Her family is represented by actors who cartwheel the viewer past rusting heaps of mining equipment and fields of wildflowers, who slosh through the polluted waters and the clear, rushing streams, who shine their lights on the glistening walls of blackness underground.
A gifted storyteller, Sheldon’s spare narration enriches “King Coal’s” empire with an emotional backstory that explains the coal industry’s long grip on the mountain states.
“As far back as I remember, coal has been leaving this place on barges, trucks and trains,” she says. ““I remember going on field trips to the mines. I remember humming along to ‘Coal Miner’s Daughter,’ welling up with pride; feeling like Loretta had written it just for me.”
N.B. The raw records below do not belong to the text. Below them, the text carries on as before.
Calculations on rhombohedral BaCaBiBr in R-3m, rhombohedral (on the lattice of BaCaSbBr) with GGA-PBEsol yield an elastic constant C13 of 24.44 GPa, an elastic constant C33 of 41.84 GPa, an elastic constant C44 of 19.38 GPa, a Poisson's ratio (Hill average) of 0.321, a longitudinal speed of sound in a polycrystal of 3.112 km/s and a transverse speed of sound in a polycrystal of 1.599 km/s.
With HSE, we obtain for Ir3GaGe2 in P6/mmm (remark: doubtful: it includes the strain energy of another functional's geometry) a formation energy of -0.3 eV per atom.
With r2SCAN-L, we obtain for tetragonal MgAu4P2 in P42/mnm, tetragonal (remark: doubtful: it includes the strain energy of another functional's geometry) a formation energy of 0.0 eV per atom.
Calculations on triclinic C12H8Br2AuN4 in P-1, triclinic (at 5 GPa) with rVV10 yield a theoretical band gap of 0.0 eV.
With r²SCAN, we obtain for La3YLu2O9 in P3m1 (-1% biaxial strain in the (10-10) plane) a lattice constant c of 17.64 Å, a density of 7.571 g/cm³, a mean distance to the nearest neighbour of 2.309 Å, a shortest distance from Lu to its first shell of neighbours of 2.162 Å, a longest distance from Lu to its first shell of neighbours of 2.239 Å and a strain normal to the (10-10) plane of 1.512 %.
Calculations on monoclinic Zr2W2N3 in C2/m, monoclinic (+0.8% uniaxial strain along [100]) with BLYP yield a density of states within about 0.2 eV of the Fermi level of 0.257 states/eV per atom.
With v2-sregTM, we obtain for orthorhombic Fe5RuPd4 in Cmmm, orthorhombic a density of states within about 0.2 eV of the Fermi level of 0.863 states/eV per atom, a spin polarisation near the Fermi level of -16.36 % and a largest spin moment on one atom of 2.951 μB.
Calculations on alpha-dibismuth triselenide (+1.5% uniaxial strain along [1-100]) with PET-OMat-S+D3(BJ) (machine-learned potential) yield an energy relative to the unstrained cell of 1.072 meV/atom and a uniaxial stress, positive in tension of 0.818 GPa.
With r2SCAN+D3(BJ), we obtain for rhombohedral Ba2AuN in R-3m, rhombohedral a theoretical band gap of 0.8 eV.
Calculations on TaTi3SiC2 in Cmcm with PET-MAD-S 1.6 (machine-learned potential) yield a volume of 13 Å³ per atom.
Calculations on Zr3Ti2VCu2 in C2 with GGA-PBEsol yield a volume of 17 Å³ per atom.
Calculations on tetragonal CdZn4S3Se2 in I-4m2, tetragonal with MGGAC yield a theoretical band gap of 2.6 eV.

DFT results

Cd15RhO8Te8 in C2 was studied in HSE06, where its theoretical E$_g$ equals 0.28 eV. Within HSE06, Ag2CuPS4 in I-4 is found to have a theoretical E$_g$ of 2.34 eV. BaO$_3$Sn$_2$ in C2/c, No. 15 was studied in HSE06, where its theoretical E$_g$ equals 1.73 eV. Within r2SCAN, I$_7$W$_3$ in P2$_1$/c, No. 14 is found to have a theoretical E$_g$ of 2.02 eV. cubic perovskite KNbO$_3$ was studied in r2SCANh, where its theoretical E$_g$ equals 2.72 eV. Zr2Cr4Si5 in Ibam was studied in r2SCAN, where its theoretical E$_g$ equals 0.00 eV. BLiMgN$_2$ in I-4m2, No. 119 was studied in r2SCAN, where its theoretical E$_g$ equals 2.98 eV. Within PBEsol, Hf$_3$N$_2$Si in P6$_3$/mmc, No. 194 is found to have a theoretical E$_g$ of 0.00 eV. Mg2TeO5 in C2/c was studied in HSE06, where its theoretical E$_g$ equals 4.40 eV. Within r2SCAN+rVV10, Cd$_{11}$MgSe$_{16}$Zn$_4$ in I-42m, No. 121 is found to have a theoretical E$_g$ of 1.29 eV. AgLa$_3$N in Cmcm, No. 63 was studied in r2SCAN, where its theoretical E$_g$ equals 0.00 eV. O$_7$Ta$_2$Zn$_2$ in C2/m, No. 12 was studied in r2SCANh, where its theoretical E$_g$ equals 4.88 eV. CaGeMnO$_4$ in Pnma, No. 62 was studied in HSE06, where its theoretical E$_g$ equals 3.46 eV. As$_{23}$Ir$_8$Mn in Pm, No. 6 was studied in HSE06, where its theoretical E$_g$ equals 0.21 eV. tetragonal zircon BiO$_4$V was studied in HSE06 with spin-orbit coupling, where its theoretical E$_g$ equals 3.47 eV. La4Au2O in Cmce was studied in r2SCAN, where its theoretical E$_g$ equals 0.00 eV.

1. WNiSi in Pnma, #62: HISS calculated E_gap 0.00 eV
2. Hf2ZrRhAu2Al3 in Amm2, #38, (010) surface, film thickness 5.8 Å: r2SCAN calculated E_gap 0.00 eV
3. NbRh2Al3 in P4/mmm, #123: PBEsol calculated E_gap 0.00 eV
4. Hf2Zr4GaSb2 in Amm2, #38: PBEsol calculated E_gap 0.00 eV
5. hafnium nitride in P6_3/mmc, #194, (10-10) surface, film thickness 10.8 Å: HISS calculated E_gap 0.00 eV; vs experiment: bulk HfN (Fm-3m): band gap 0 eV (a metal, no gap)
6. Mg2ScPd2 in P-3m1, #164, (10-11) surface, film thickness 12.7 Å: HISS calculated E_gap 0.00 eV
7. RbTlZn2Sb2 in P-3m1, #164, (11-20) surface, film thickness 9.0 Å: HSE06 calculated E_gap 1.11 eV
8. TlCdSbCl6 in P312, #149: TASK calculated E_gap 4.18 eV
9. Cu3Si2 in R-3m, #166, (10-11) surface, film thickness 9.3 Å: r2SCAN calculated E_gap 0.00 eV
10. MnAlSi in P4/nmm: v2-sregTM calculated E_gap 0.00 eV
11. Nb2Pt in P4/nmm, #129: HSE06 calculated E_gap 0.00 eV; vs experiment: Nb2Pt (P42/mnm): band gap 0 eV (a metal, no gap)
12. TaMo3Ir8Co4 in Cm, #8: HSE06 calculated E_gap 0.00 eV
13. FeCo2 in C2/m, #12, (001) surface, film thickness 7.9 Å: PBEsol calculated E_gap 0.00 eV
14. VSn in I4/mmm, (001) surface, 7.4 Å film: BLYP calculated E_gap 0.00 eV
15. Ta2Nb2Ru in I4/mmm, #139, (001) surface, film thickness 16.3 Å: HISS calculated E_gap 0.00 eV
16. ordered Mg0.25Hg0.25Zn0.5S in Cm, #8: PBEsol+D3(BJ) calculated E_gap 1.28 eV
17. SrCuGe in P-6m2, #187: HSE06 calculated E_gap 0.00 eV
18. HfTiMoNi in F-43m, #216, (110) surface, film thickness 6.6 Å: PBEsol calculated E_gap 0.00 eV
19. Sr2SnO4 in Cmce: HISS calculated E_gap 5.66 eV; vs experiment: optical gap 4.6 eV (roughly, at an unstated temperature, by optical absorption)
20. ScZr2NbC4 in Imma, #74: HSE06 calculated E_gap 0.00 eV
21. AgInP2Se6 in P-31c, #163: HSE06+D3 calculated E_gap 1.56 eV
22. CoSn4 in Ccce, #68: HSEsol calculated E_gap 0.00 eV
23. Sr3Sn2GeF18 in R32: PBEsol calculated E_gap 5.56 eV
24. Ag2Al in P4/nmm, #129, (100) surface, film thickness 7.1 Å: HSE06 calculated E_gap 0.00 eV
25. InSb2Se in R3m: HSE06+D3(BJ) calculated E_gap 0.00 eV
26. Sr2Au2Sb in Immm, #71, (010) surface, film thickness 9.9 Å: r2SCAN calculated E_gap 0.00 eV
27. HoOH in F-43m, #216, (110) surface, film thickness 3.7 Å: HISS calculated E_gap 4.75 eV
28. YZr2N3 in P-3m1, #164, (11-20) surface, film thickness 9.8 Å: HSE06 calculated E_gap 0.00 eV
29. HfCrN in P4/nmm, #129, (100) surface, film thickness 9.3 Å: MS1 (remark: doubtful) calculated E_gap 0.00 eV
30. LiCdInSe3 in P1: TPSSh calculated E_gap 1.87 eV
31. HfZr2Ga2 in P4/mbm, #127, (100) surface, film thickness 10.8 Å: MS-PBEl calculated E_gap 0.00 eV
32. La2Au4Ag3 in Fmmm, #69, (001) surface, film thickness 14.5 Å: HSE06 calculated E_gap 0.00 eV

Calculated properties

rock-salt CdS (Fm-3m), Lu substituting for Cd, 3.7% Lu; PBEsol; calculated largest E$_{g}$ near the Fermi energy: 0.238 eV; calculated electronic gap between occupied and empty levels: 0.000 eV [experiment: undoped CdS (phase not stated): band gap = 2.4 eV (bulk crystal)]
Calculated properties

| Crystal | Space group | Method | Enthalpy of formation [eV/atom] | observed |
|---|---|---|---|---|
| GaPt₂CdBa | I4̄m2, #119 | HSE06 | -0.69 | - |
| arsenic(III) sulfide | C2/m, #12 | rev-vdW-DF2 | -0.22 | As2S3 (amorphous): formation enthalpy = -66.9 kJ/mol (298.15 K) |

PBEsol gives TiVC2 [P-4m2, No. 115] (remark: without LO-TO splitting) a top zone-centre optical mode of 706 cm-1.
SevenNet-l3i5 (machine-learned potential) predicts that TiNb2CN2 [P-6m2] (remark: without LO-TO splitting) has a top zone-centre optical mode of 610 cm-1.
PBEsol gives antifluorite dilithium selenide (+1% biaxial strain in the (111) plane) (remark: without LO-TO splitting) a top zone-centre optical mode of 349 cm-1.
CHGNet 0.3.0 (machine-learned potential) gives α-germanium(II) telluride [R3m, No. 160] (remark: without LO-TO splitting) a top zone-centre optical mode of 47 cm-1. In experiments on it, the highest zone-centre phonon is 122 cm⁻¹ (rhombohedral, A1 mode, Raman).
PBEsol predicts that ScInN2 [P4/nmm] (remark: without LO-TO splitting) has a top zone-centre optical mode of 586 cm-1.
r2SCAN gives AlB2-type hafnium diboride [P6/mmm, No. 191] (at 10 GPa) (remark: without LO-TO splitting) a top zone-centre optical mode of 854 cm-1.
r2SCAN gives alpha-zirconium (at 6 GPa) (remark: without LO-TO splitting) a top zone-centre optical mode of 171 cm-1.
PET-OMat-S (machine-learned potential) gives B1 hafnium(III) nitride (-0.8% uniaxial strain along [110]) (remark: without LO-TO splitting) a top zone-centre optical mode of 482 cm-1.
PET-OMAD-S (machine-learned potential) gives GaB2P3 [P3m1, No. 156] (remark: without LO-TO splitting) a top zone-centre optical mode of 746 cm-1.
r2SCAN predicts that NaIn [Fd-3m] (+2.4% biaxial strain in the (001) plane, other dimensions held) (remark: without LO-TO splitting) has a top zone-centre optical mode of 165 cm-1.
PBEsol gives NaCl-type magnesium selenide (remark: without LO-TO splitting) a top zone-centre optical mode of 191 cm-1.
rev-vdW-DF2 gives GaAlO3 [R3m] (+1% biaxial strain in the (0001) plane) (remark: without LO-TO splitting) a top zone-centre optical mode of 696 cm-1.
PBEsol predicts that TiNi2Sn [Fm-3m] (at 6 GPa) (remark: without LO-TO splitting) has a top zone-centre optical mode of 231 cm-1.
PBEsol predicts that HgCdSeTe [Pmm2, No. 25] (remark: without LO-TO splitting) has a top zone-centre optical mode of 171 cm-1.
PBEsol predicts that YHg [Pm-3m, No. 221] (remark: without LO-TO splitting) has a top zone-centre optical mode of 101 cm-1.
PBEsol predicts that MgSiN2 [R-3m] (remark: without LO-TO splitting) has a top zone-centre optical mode of 765 cm-1. When MgSiN2 (wurtzite-derived orthorhombic, Pna21) is measured, the highest zone-centre phonon is 1026 cm⁻¹ (powder, Raman).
DFT results

Q: What does DFT-LDA give for a substitutional Mo impurity at the Si site in SiN2 (space group Pa-3, cubic) (1 in 16) (remark: doubtful: it includes the strain energy of another functional's geometry)?
A: The ΔE_sub is 5.68 eV.

Q: What does r2SCAN meta-GGA give for a substitutional Au impurity at the Fe site in alpha′-CoFe (1 in 16)?
A: The ΔE_sub is 1.27 eV.

Q: What does WC give for a substitutional Zn impurity at the Ga site (site 3 of 7) in Mg3Ga13 (space group Amm2, orthorhombic) (1 in 26) (remark: doubtful: it includes the strain energy of another functional's geometry)?
A: The ΔE_sub is 0.14 eV.

Task: estimate the DFT (PBEsol) result for a substitutional Hf impurity at the Y site in YIrBi (space group P31m, trigonal) (1 in 9).
Answer: ΔE_sub 0.54 eV

Task: estimate the PET-OMAD-S (machine-learned potential) result for Re substituting for Ti in TiCu2Al (space group Fm-3m) (1 in 8).
Answer: ΔE_sub 2.49 eV

Q: What does HSE06 hybrid DFT give for a substitutional Ta impurity at the Sc site (10-fold site) in Sc3FeSi3 (space group C2/m, monoclinic) (1 in 18)?
A: The ΔE_sub is 0.61 eV.

Q: What does r2SCAN meta-GGA give for a substitutional I impurity at the Se site (5-fold site) in Pd3Se4 (space group P-1, triclinic) (1 in 20) (remark: doubtful: it includes the strain energy of another functional's geometry)?
A: The ΔE_sub is 0.61 eV.

Task: estimate the DFT (PBEsol) result for a substitutional Gd impurity at the Pb site in rock-salt PbTe (space group Fm-3m, cubic) (1 in 16) (remark: doubtful).
Answer: ΔE_sub -2.18 eV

Calculated properties

Task: estimate the PET-OMat-S (machine-learned potential) result for In3Al2As2Sb3 [Imm2, #44].
Answer: lowest optical phonon at the zone centre (negative if imaginary) 38.05 cm⁻¹

Task: estimate the PBE result for CoCu2 [Fm-3m].
Answer: lowest optical phonon at the zone centre (negative if imaginary) 165.3 cm⁻¹

Task: estimate the PBE result for Rb3PtO2 [P42/mnm, #136].
Answer: lowest optical phonon at the zone centre (negative if imaginary) 12.98 cm⁻¹

Q: What does rigid-ion Morse (force field) give for MgGeO3 (magnesium metagermanate) [C2/m, #12]?
A: The lowest optical phonon at the zone centre (negative if imaginary) is 112.6 cm⁻¹.

Task: estimate the PBE result for Sc5AlN6 [C2/m].
Answer: lowest optical phonon at the zone centre (negative if imaginary) 159.3 cm⁻¹

Task: estimate the MACE-MPA-0 (machine-learned potential) result for GeSi2C2Sn [P3m1, #156].
Answer: lowest optical phonon at the zone centre (negative if imaginary) 69.99 cm⁻¹

Q: What does PET-OMat-S (machine-learned potential) give for ZrTiN [Pmn21, #31]?
A: The lowest optical phonon at the zone centre (negative if imaginary) is 91.36 cm⁻¹.

Task: estimate the PBE result for CoCuAl [I4mm, #107].
Answer: lowest optical phonon at the zone centre (negative if imaginary) 196.5 cm⁻¹

Q: What does PBE give for CdZn4STe4 [Imm2, #44]?
A: The lowest optical phonon at the zone centre (negative if imaginary) is 41.12 cm⁻¹.

Q: What does PBEsol give for CoPtNi [P3m1, #156]?
A: The lowest optical phonon at the zone centre (negative if imaginary) is 92.55 cm⁻¹.

Q: What does MACE-MPA-0 (machine-learned potential) give for Ta2W2CN3 [P3m1]?
A: The lowest optical phonon at the zone centre (negative if imaginary) is 66.73 cm⁻¹.

Q: What does PBE give for CdCuSe2 [R3m, #160]?
A: The lowest optical phonon at the zone centre (negative if imaginary) is 37.25 cm⁻¹.

Task: estimate the PET-MAD-S 1.6 (machine-learned potential) result for AuCuSn2 [P-3m1, #164].
Answer: lowest optical phonon at the zone centre (negative if imaginary) 69.72 cm⁻¹

Task: estimate the LDA result for Pt2GeSi [Pmc21, #26].
Answer: lowest optical phonon at the zone centre (negative if imaginary) 12.64 cm⁻¹

Task: estimate the PET-OMAD-S (machine-learned potential) result for RuIrSi2 [P4/mmm].
Answer: lowest optical phonon at the zone centre (negative if imaginary) 95.73 cm⁻¹

Task: estimate the LDA result for InGaSe2 [R3m].
Answer: lowest optical phonon at the zone centre (negative if imaginary) 46.22 cm⁻¹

First-principles data

Q: What does DFT (r2SCAN) give for a neutral magnesium vacancy (next to 2 Cu and 10 Mg) in Mg-Nb-Cu compound Mg14NbCu [P-6m2] (calculated in a cell of 48 atoms)?
A: The electronic density of states near the Fermi level (within about 0.4 eV) is 0.411 states/eV per atom.

Q: What does LDA+U give for the (010) surface of calcium lanthanum copper telluride (CaLaCuTe3) [P2_1/m] (d_slab = 8.6 Å) (remark: doubtful: it includes the strain energy of another functional's geometry)?
A: The surface formation energy is 0.64 J/m^2.

Task: estimate the AM05 result for the Ca-Zn compound CaZn [P6_3/mmc].
Answer: electronic density of states near the Fermi level (within about 0.4 eV) 0.783 states/eV per atom

Task: estimate the DFT (r2SCAN) result for Ga substituting for Ge in Zr3CuAl3Ge2 [P-62m] (1 in 6).
Answer: energy of substitution 0.10 eV

Q: What does DFT-PBEsol give for Rb substituting for Cs in Cs2VCl4Br2 [I4/mmm] (1 in 8)?
A: The energy of substitution is 0.20 eV.

Q: What does DFT-PBEsol give for Ge substituting for Si (4-fold site) in Sr2Cu4ZnSi3 [C222] (1 in 9)?
A: The electronic density of states near the Fermi level (within about 0.4 eV) is 0.405 states/eV per atom.

Q: What does r2SCAN+rVV10 give for vanadium replacing titanium (5-fold site) in TiO2(B) (on 1 of 12 sublattice sites)?
A: The total magnetic moment per cell is 1 μB and the max. atomic spin moment m_s is 0.743 μB.

Q: What does hybrid DFT (HSE06) give for the (10-10) surface of Ta-Mo compound TaMo5 [P-3m1] (d_slab = 15.5 Å)?
A: The E_vac − E_F is 4.01 eV.

Q: What does DFT (r2SCAN) give for the Ag-Al compound Ag2Al [P4/nmm] (remark: doubtful)?
A: The electronic density of states near the Fermi level (within about 0.2 eV) is 0.289 states/eV per atom.

Task: estimate the BEEF-vdW result for the (001) surface of U-Pt compound UPt [Cmcm] (d_slab = 7.9 Å) (remark: doubtful: it includes the strain energy of another functional's geometry).
Answer: surface formation energy 1.32 J/m^2

Task: estimate the DFT (r2SCAN) result for germanium replacing phosphorus (site 3 of 4) in indium gallium phosphide (In3GaP4) [Pm] (on 1 of 16 sublattice sites).
Answer: lattice parameter a 6.768 angstrom, b-axis lattice constant 4.061 angstrom, c-axis lattice parameter 7.123 angstrom, doped-site bond distance d_avg, averaged over the 4 nearest neighbours 2.568 angstrom and relative change in volume per atom 0.663 %

Q: What does r2SCAN+D4 give for Te substituting for Hg in Cu2HgSiSe4 [Pmn21] (1 in 4) (remark: doubtful: it includes the strain energy of another functional's geometry)?
A: The energy of substitution is 1.90 eV.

First-principles data

Calculations on GaIr$_{2}$LaGe (100) (P4/nmm, #129) (8.4 Å thick layer) with r2SCAN yield a N(E) within ~0.2 eV of E$_{F}$ of 0.528 states/eV per atom.

Calculations on a $\mathrm{B_{i}}^{×}$ center in Y$_{8}$Ge$_{3}$TeSe$_{4}$ (R$\bar{3}$m, #166) (32-atom cell, μ$_{i}$ = μ$_{i}$(pure element)) with MACE-MPA-0 (machine-learned potential) yield a formation enthalpy of 2.00 eV.

Calculations on AlFrGe (100) (P4/nmm, #129) (10.8 Å thick layer) with r2SCAN yield a γ$_{surf}$ of 0.37 J m⁻².

With HSE06, we obtain for In$_{4}$PAsSb$_{2}$ (11$\bar{2}$0) (P3m1, #156) (6.6 Å thick layer) (remark: doubtful: it includes the strain energy of another functional's geometry) a γ$_{surf}$ of 0.41 J m⁻².

With r2SCAN+SOC, we obtain for a $\mathrm{v_{Pt}}^{×}$ center (next to 6 Hf, 2 Pt and 4 Si) in PtHfSi (P2$_{1}$/m, #11) (36-atom cell, μ$_{i}$ = μ$_{i}$(pure element)) (remark: doubtful: it includes the strain energy of another functional's geometry) a formation enthalpy of 2.93 eV.

With r2SCAN, we obtain for Zn$_{4}$SiGe$_{3}$As$_{8}$ (C2, #5) an average distance between Ge and its 4 nearest neighbours of 2.470 angstrom and an average distance between Si and its 4 nearest neighbours of 2.419 angstrom.

With HSE06, we obtain for a $\mathrm{Cl_{O}}$ center (next to 4 Ga) in Ga$_{5}$CuO$_{8}$ (F$\bar{4}$3m, #216) (1 in every 16 substituted) a N(E) within ~0.4 eV of E$_{F}$ of 0.026 states/eV per atom, a spin polarization near the Fermi level of 37.75 %, a net magnetic moment of the simulation cell (spin only) of 0.892 μB and a max. atomic spin moment m$_{s}$ of 0.283 μB.

Calculations on a $\mathrm{v_{Sc}}^{×}$ center (13-fold site) in Pd$_{4}$Sc$_{5}$Ge$_{6}$ (C2/m, #12) (30-atom cell, μ$_{i}$ = μ$_{i}$(pure element)) with PBEsol yield a formation enthalpy of 3.44 eV.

An Academy Award-nominated and Peabody-winning documentary filmmaker, Sheldon has brought her keen eye to the region before. She is the director of two Netflix Original Documentaries - "Heroin(e)" and "Recovery Boys" - that explore America's opioid crisis. "Heroin(e)" was nominated for a 2018 Academy Award and won the 2018 News and Documentary Emmy Award for Outstanding Short Documentary. The short film premiered at the 2017 Telluride Film Festival and went on to screen hundreds of times across America as part of what she calls “a community-driven impact campaign.”
How will “King Coal” impact the communities where windmills are starting to dot the horizon? It’s hard to say. It’s clear that Sheldon tends to the optimistic; she insinuates that there is a future in the region’s natural resources that doesn’t exact such a detrimental environmental and human toll. There’s so much beauty in the cinematography that, for the whole hour, I looked for familiar clues in the town squares and county fairs where she films a Bituminous Coal Queen contest and a New Years Eve “Coal rock Drop” to see if I recognized my small part of Appalachia. But I was looking in the wrong places. With her artful manipulation of scenery and sound, Sheldon steals the crown off the ragged head of King Coal and places it firmly on the people who are rising up out of the mines and taking care of the land.
When you come from a place where, as Sheldon says flatly, “value is only measured by the ton,” it’s important to focus on the stories of resilience and transformation, which are the beating heart of this film.